Circulating Fluidized Beds

Abstract

Introduction As discussed in Chapter 9, dense-phase fluidization other than particulate fluidization is characterized by the presence of an emulsion phase and a discrete gas bubble/void phase. At relatively low gas velocities in dense-phase fluidization, the upper surface of the bed is distinguishable. As the gas velocity increases, the bubble/void phase gradually becomes indistinguishable from the emulsion phase. The bubble/void phase eventually disappears and the gas evolves into the continuous phase with further increasing gas velocities. In a dense-phase fluidized bed, the particle entrainment rate is low and increases with increasing gas velocity. As the gas flow rate increases beyond the point corresponding to the disappearance of the bubble/void phase, a drastic increase in the entrainment rate of the particles occurs such that a continuous feeding of particles into the fluidized bed is required to maintain a steady solids flow. Fluidization at this state, in contrast to dense-phase fluidization, is denoted lean-phase fluidization. Lean-phase fluidization encompasses two flow regimes, i.e. , the fast fluidization regime and the dilute transport regime.
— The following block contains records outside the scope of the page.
Relaxed structures: Rb2S

A uniaxial stress strained Rb2S along [001]. Positive strain is tensile. The atoms and the rest of the lattice relaxed, so that the only stress is the imposed one.

Rb2S (Fm-3m), relaxed in PBE+D4 (VASP):
{"group": "Fm-3m", "cell": {"a": 7.772}, "sites": [["Rb", "8c", 0.25, 0.25, 0.25], ["S", "4a", 0, 0, 0]]}

Rb2S (Fm-3m), relaxed in PW91 (SIESTA):
{"group": "Fm-3m", "cell": {"a": 7.8}, "sites": [["Rb", "8c", 0.25, 0.25, 0.25], ["S", "4a", 0, 0, 0]]}

Rb2S (Fm-3m), +0.75% uniaxial strain along [001], relaxed in r2SCAN (VASP):
{"group": "I4/mmm", "cell": {"a": 5.485, "c": 7.832}, "sites": [["Rb", "4d", 0, 0.5, 0.25], ["S", "2a", 0, 0, 0]]}

Rb2S (Fm-3m), +0.75% uniaxial strain along [001], relaxed in PBEsol (Quantum ESPRESSO):
{"group": "I4/mmm", "cell": {"a": 5.395, "c": 7.702}, "sites": [["Rb", "4d", 0, 0.5, 0.25], ["S", "2a", 0, 0, 0]]}

Rb2S (Fm-3m), +0.75% uniaxial strain along [001], relaxed in PW91 (SIESTA):
{"group": "I4/mmm", "cell": {"a": 5.505, "c": 7.857}, "sites": [["Rb", "4d", 0, 0.5, 0.25], ["S", "2a", 0, 0, 0]]}

Rb2S (Fm-3m), +1.5% uniaxial strain along [001], relaxed in r2SCAN (VASP):
{"group": "I4/mmm", "cell": {"a": 5.474, "c": 7.89}, "sites": [["Rb", "4d", 0, 0.5, 0.25], ["S", "2a", 0, 0, 0]]}

Rb2S (Fm-3m), +1.5% uniaxial strain along [001], relaxed in PBEsol (Quantum ESPRESSO):
{"group": "I4/mmm", "cell": {"a": 5.384, "c": 7.759}, "sites": [["Rb", "4d", 0, 0.5, 0.25], ["S", "2a", 0, 0, 0]]}

Rb2S (Fm-3m), +1.5% uniaxial strain along [001], relaxed in PW91 (SIESTA):
{"group": "I4/mmm", "cell": {"a": 5.495, "c": 7.916}, "sites": [["Rb", "4d", 0, 0.5, 0.25], ["S", "2a", 0, 0, 0]]}

Rb2S (Fm-3m), +2.25% uniaxial strain along [001], relaxed in r2SCAN (VASP):
{"group": "I4/mmm", "cell": {"a": 5.463, "c": 7.949}, "sites": [["Rb", "4d", 0, 0.5, 0.25], ["S", "2a", 0, 0, 0]]}

Rb2S (Fm-3m), +2.25% uniaxial strain along [001], relaxed in PBEsol (Quantum ESPRESSO):
{"group": "I4/mmm", "cell": {"a": 5.374, "c": 7.816}, "sites": [["Rb", "4d", 0, 0.5, 0.25], ["S", "2a", 0, 0, 0]]}

Rb2S (Fm-3m), +2.25% uniaxial strain along [001], relaxed in PBE+D4 (VASP):
{"group": "I4/mmm", "cell": {"a": 5.466, "c": 7.947}, "sites": [["Rb", "4d", 0, 0.5, 0.25], ["S", "2a", 0, 0, 0]]}

Rb2S (Fm-3m), +2.25% uniaxial strain along [001], relaxed in PW91 (SIESTA):
{"group": "I4/mmm", "cell": {"a": 5.484, "c": 7.974}, "sites": [["Rb", "4d", 0, 0.5, 0.25], ["S", "2a", 0, 0, 0]]}

Rb2S (Fm-3m), +2.25% uniaxial strain along [001], other dimensions held, relaxed in r2SCAN (VASP):
{"group": "I4/mmm", "cell": {"a": 5.497, "c": 7.949}, "sites": [["Rb", "4d", 0, 0.5, 0.25], ["S", "2a", 0, 0, 0]]}

Rb2S (Fm-3m), +2.25% uniaxial strain along [001], other dimensions held, relaxed in PBEsol (Quantum ESPRESSO):
{"group": "I4/mmm", "cell": {"a": 5.405, "c": 7.816}, "sites": [["Rb", "4d", 0, 0.5, 0.25], ["S", "2a", 0, 0, 0]]}

Rb2S (Fm-3m), +2.25% uniaxial strain along [001], other dimensions held, relaxed in PW91 (SIESTA):
{"group": "I4/mmm", "cell": {"a": 5.515, "c": 7.974}, "sites": [["Rb", "4d", 0, 0.5, 0.25], ["S", "2a", 0, 0, 0]]}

The fast fluidization regime is characterized by a heterogeneous flow structure, whereas the dilute transport regime is characterized by a homogeneous flow structure. The circulating fluidized bed (CFB) is a fluidized bed system in which solid particles circulate between the riser and the downcomer. The fast fluidization regime is the principal regime under which the circulating fluidized bed is operated. The operating variables for a circulating fluidized bed system include both the gas flow rate and the solids circulation rate, in contrast to the gas flow rate only in a dense–phase fluidized bed system. The solids circulation is established by a high velocity of gas flow. Note that the dilute transport regime is discussed in Chapter 11, in the context of pneumatic conveying.